The adjustment surface 16 has a preferably constant width or at least an approximately constant width over its entire length. This means that both its lateral delimiting boundary lines extend in parallel to one another. The adjustment surface 16 is formed in particular by grinding one of the two drill backs 18. The position and orientation of the adjustment surface 16 arises in particular from Fig. 3 A. As can be seen therefrom, the adjustment surface 16 on the one side tapers off into the leading groove 14. On its opposite edge, it transitions into a curved peripheral side 26 of the drill back 18. With it, especially with a tangent 28, it encloses an obtuse angle a, which is approximately 135° in the exemplary embodiment.

It can also be seen that the adjustment surface 16 covers an angle range bΐ, which is approximately half of a total angle range b which is covered by the drill back 18.

In a preferred embodiment, the drill 2 also has a guide groove 29, which is indicated in Fig.

3 A by way of example.
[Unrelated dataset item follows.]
each charge DFT relaxed starting structures about the site. Where a first round of those gave a form of the wanted sort, with an even number of electrons, a learned potential proposed more. The lowest form of that sort was taken, which needn't be the lowest in the cell. Where hops were searched, it then settled, step by step, into any lower minimum that it reaches, with its charge kept, over less than 0.2 eV or before any hop. The film wasn't annealed about it. At −1 it's the ion N³⁻ at the chosen O's site, or within 2.5 Å of it. At 0 that N has one hole, and at +1 it's bonded to a neighbouring O, wherever the two then lie. A lone N with two holes, or one that is bonded to several O, wasn't searched. A single hole counts as trapped if two atoms have at least 0.45 of its spin in r²SCAN, by Hirshfeld's moments. r²SCAN tends to spread a hole, and to distort the film too little about it. It may find none where a hybrid would, and the hybrids' single points may bind one too weakly. That, or a missed form, would make the correlation energy U too low. A formation energy has the Fermi level at the same method's conduction edge, counts N from ½N₂ and O from ½O₂ at rest, and has Kumagai and Oba's correction for a charge's images. A level (q/q′) is the Fermi level at which those charges' lowest forms tie. Unless they say otherwise, levels are counted from the same method's conduction edge in the perfect cell, with its atoms at rest, so a positive one is in the band. The valence edge is that cell's highest filled level, and a level under it means that the holes would rather be in the band. Two charges' forms may lie at different places, and what is calculated from both then includes the energy of that move. A site that has no such form, as one that traps nothing, has no value. Two sites that lead to one form count once. The methods share their sites, so they can agree on a difference that is only the sites' scatter. At 30 sites of ten such defects in three compositions, r²SCAN's search was repeated with up to twice the starts and other random shakes. Of their 55 forms, 51 kept their energy within 0.05 eV. The other four differed by 0.3 to 0.5 eV (20 to 35% of r²SCAN's mean gap), two each way, so a search can miss a lower form. In cells four times as large, relaxed again in r²SCAN at the lower cutoff and with no new search, 55 formation energies moved by 0.13 eV, and 39 levels by 0.12 (root mean squares; both about 9% of that gap). Those of charged added O, of two holes and of two trapped electrons moved by up to 0.5. At the same structures, 16 r²SCAN levels differed in VASP by 0.04 eV, and 47 formation energies by 0.08 (root mean squares; 3 and 6% of that gap). From each method's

This guide groove 29 serves a forced guidance for the clamping sleeve 8. The guide groove 29 is introduced into the drill back 18 opposite the drill back 18 into which the adjustment surface 16 is introduced. The guide groove 29 is introduced from outside into the peripheral side 26 and extends helically at the same twist angle g as the grooves 14. A guide pin not shown here engages in this guide groove 29 and is formed on the inside of the clamping sleeve 8. The guide groove 29 and the guide pin define a forced guidance of the clamping sleeve 8 on the drill 6 so that in a longitudinal movement of the clamping sleeve 8 along the drill 6, the clamping sleeve 8 automatically rotates.

As can also be seen in Fig. 3A, the drill 6 generally also has cooling channels 30, one cooling channel respectively extending in each drill back 18. The cooling channels 30 therefore also extend helically.
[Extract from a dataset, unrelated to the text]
0.6537, 0.5216, 0.6698], ["O", 0.8768, 0.3709, 0.8093], ["Ta", 0.9999, 0.1607, 0.9367], ["Dy", 0.9976, 0.6978, 0.8769], ["O", 0.1759, 0.4878, 0.7925], ["Dy", 0.3593, 0.3738, 0.9349], ["O", 0.9804, 0.6694, 0.7075], ["O", 0.6791, 0.8342, 0.9626], ["N", 0.8591, 0.6581, 0.6465], ["O", 0.8635, 0.1717, 0.9629], ["Dy", 0.1531, 0.8338, 0.7397], ["N", 0.0525, 0.2237, 0.7557], ["O", 0.6625, 0.3502, 0.6417], ["Dy", 0.8548, 0.7921, 0.8031], ["O", 0.516, 0.9933, 0.8529], ["Ta", 0.8133, 0.5567, 0.7362], ["O", 0.3306, 0.679, 0.9615], ["O", 0.1661, 0.8422, 0.6442], ["Ta", 0.3103, 0.4737, 0.6692], ["Ta", 0.1358, 0.1407, 0.7299], ["O", 0.4222, 0.6006, 0.8625], ["N", 0.5756, 0.8529, 0.7251], ["O", 0.0185, 0.0046, 0.8173], ["O", 0.6231, 0.3452, 0.8487], ["O", 0.3235, 0.1439, 0.6442], ["Dy", 0.8165, 0.8044, 0.9315], ["O", 0.662, 0.1956, 0.9058], ["O", 0.5104, 0.5089, 0.9648], ["O", 0.4996, 0.9817, 0.9629], ["O", 0.8325, 0.1934, 0.6432], ["O", 0.187, 0.1652, 0.9141], ["Dy", 0.211, 0.4791, 0.7412], ["O", 0.3318, 0.174, 0.963], ["Dy", 0.7914, 0.0477, 0.7425], ["Ta", 0.1815, 0.0001, 0.9362], ["O", 0.9237, 0.6608, 0.8309], ["O", 0.6621, 0.8244, 0.6469], ["O", 0.7874, 0.6929, 0.8873], ["O", 0.0052, 0.4958, 0.9658], ["O", 0.7405, 0.6852, 0.708], ["Dy", 0.5181, 0.2581, 0.7449], ["O", 0.434, 0.6079, 0.7642], ["O", 0.1182, 0.4526, 0.6912], ["O", 0.2207, 0.6793, 0.7479], ["O", 0.6913, 0.3989, 0.7024], ["N", 0.3095, 0.637, 0.6478], ["Dy", 0.1033, 0.6358, 0.6722], ["O", 0.288, 0.8215, 0.6928], ["N", 0.2551, 0.0937, 0.7529], ["O", 0.4367, 0.5815, 0.7018], ["Dy", 0.4964, 0.8199, 0.6775], ["Ta", 0.3852, 0.8449, 0.9329], ["Dy", 0.4362, 0.8289, 0.7727], ["O", 0.4625, 0.1182, 0.702], ["Dy", 0.0807, 0.1128, 0.8615], ["O", 0.4457, 0.7594, 0.818], ["Ta", 0.3246, 0.0056, 0.6728],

Furthermore, it can be seen by means of the sectional view in Fig. 3 A that the peripheral side of both drill backs 18 is somewhat radially recessed in comparison to a circle with a drill nominal diameter D. Both drill backs 18 only have one support chamfer 32 each on the side that is oriented toward the leading groove 14, said support chamfers often provided with a side blade. The nominal diameter D is defined by the main blades on the end of the drill 6.

The support chamfer 32 is removed in the region of the adjustment surface 16 by the same and not present there.
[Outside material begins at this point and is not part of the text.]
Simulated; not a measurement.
{"formula": "In2(TeO3)3", "space_group": "Pnma", "property": "infrared spectrum", "method": {"name": "r²SCAN, from the harmonic vibrations at Γ and the Born charges", "program": "dft", "known_error": "In our tests of r²SCAN on 200 measured infrared and Raman lines of 41 crystals, half of the frequencies were within 1.6% and nine in ten within 7%, soft ones worst, but no intensity was compared with a measurement."}, "notes": ["By symmetry, the optical modes are 22Ag + 20B1g + 22B2g + 20B3g, seen in Raman spectra alone; 21B1u + 19B2u + 21B3u, seen in infrared spectra alone; and 20Au, seen in neither.", "Only a few kinds of bond are examined in naming a mode's motion, so it may also stretch others.", "The lines are at their harmonic, transverse frequencies. Stability away from Γ wasn't calculated. Intensities are areas, averaged over directions and for a mole of the formula as it's written. A relative one has the largest as 100, and is null where symmetry forbids the line. Brackets give the direction of the field that is absorbed. Only the main shares of the kinetic energy are given.", "The values leave out spin–orbit coupling.", "The remaining notes are on the crystal's structure and ground state.", "The gap in r²SCAN is typically 20 to 30% too narrow, by our tests."], "caution": "Some of these results are doubtful; see the notes after them.", "structure": {"cell": {"a": 8.151, "b": 18.334, "c": 5.483}, "sites": [["In", "8d", 0.1872, 0.0632, 0.2065], ["Te", "4c", 0.1535, 0.25, 0.272], ["Te", "8d", 0.1354, 0.6303, 0.1854], ["O", "4c", 0.3552, 0.25, 0.4461], ["O", "8d", 0.065, 0.572, 0.9087], ["O", "8d", 0.1534, 0.1242, 0.5417], ["O", "8d", 0.1772, 0.5414, 0.3757], ["O", "8d", 0.2087, 0.1734, 0.0513]], "relaxed_in": "r²SCAN", "starting_structure": "a calculated one from the Materials Project"}, "values": {"infrared_active_lines": 61, "strongest_line_cm-1": 473, "its_intensity_km_per_mol": 1544, "total_intensity_km_per_mol": 11469, "highest_polar_longitudinal_frequency_cm-1": 736, "lines": [{"frequency_cm-1": 28, "symmetry": "Au", "relative_intensity": null, "raman_active": false, "kinetic_energy": "Te 41%, In 37%, O 21%", "motion": "shifts TeO₃ groups"}, {"frequency_cm-1": 31, "symmetry": "B2u (∥ b)", "relative_intensity": 0, "raman_active": false, "kinetic_energy": "In 42%, Te 36%, O 22%"}, {"frequency_cm-1": 42, "symmetry": "Ag", "relative_intensity": null, "raman_active": true, "kinetic_energy": "Te 57%, In 26%, O 17%", "motion": "shifts TeO₃ groups"}, {"frequency_cm-1": 46, "symmetry": "B3g", "relative_intensity": null, "raman_active": true, "kinetic_energy": "Te 36%, In 35%, O 30%"}, {"frequency_cm-1": 50, "symmetry": "B2g", "relative_intensity": null, "raman_active": true, "kinetic_energy": "Te 62%, In 19%, O 19%", "motion": "shifts TeO₃ groups"}, {"frequency_cm-1": 58, "symmetry": "B1g", "relative_intensity": null, "raman_active":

Fig. 4 also shows a preferred clamping sleeve 8. It corresponds to a known clamping sleeve as described in DE 10 2017 210 986 Al. It comprises a rear slotted clamping shaft 34 as well as a front machining head 36, in which the holding seat 38 for receiving the cutting insert 12 is formed. The holding seat 38 is designed to highly accurately receive the cutting insert 12. The arrangement and orientation of the cutting insert 12 and of the cutting edge 13, even with regard to the adjustment surface 16, is analogous to what was described with respect to Fig. 1.

Overall, the clamping sleeve 8 comprises a cylindrical receptacle into which the drill can be inserted with variable length. The clamping sleeve 8 shown in Fig. 4 is received by a tool holder and clamped therein. At the same time, the drill 6 is also clamped via the slotted clamping sleeve.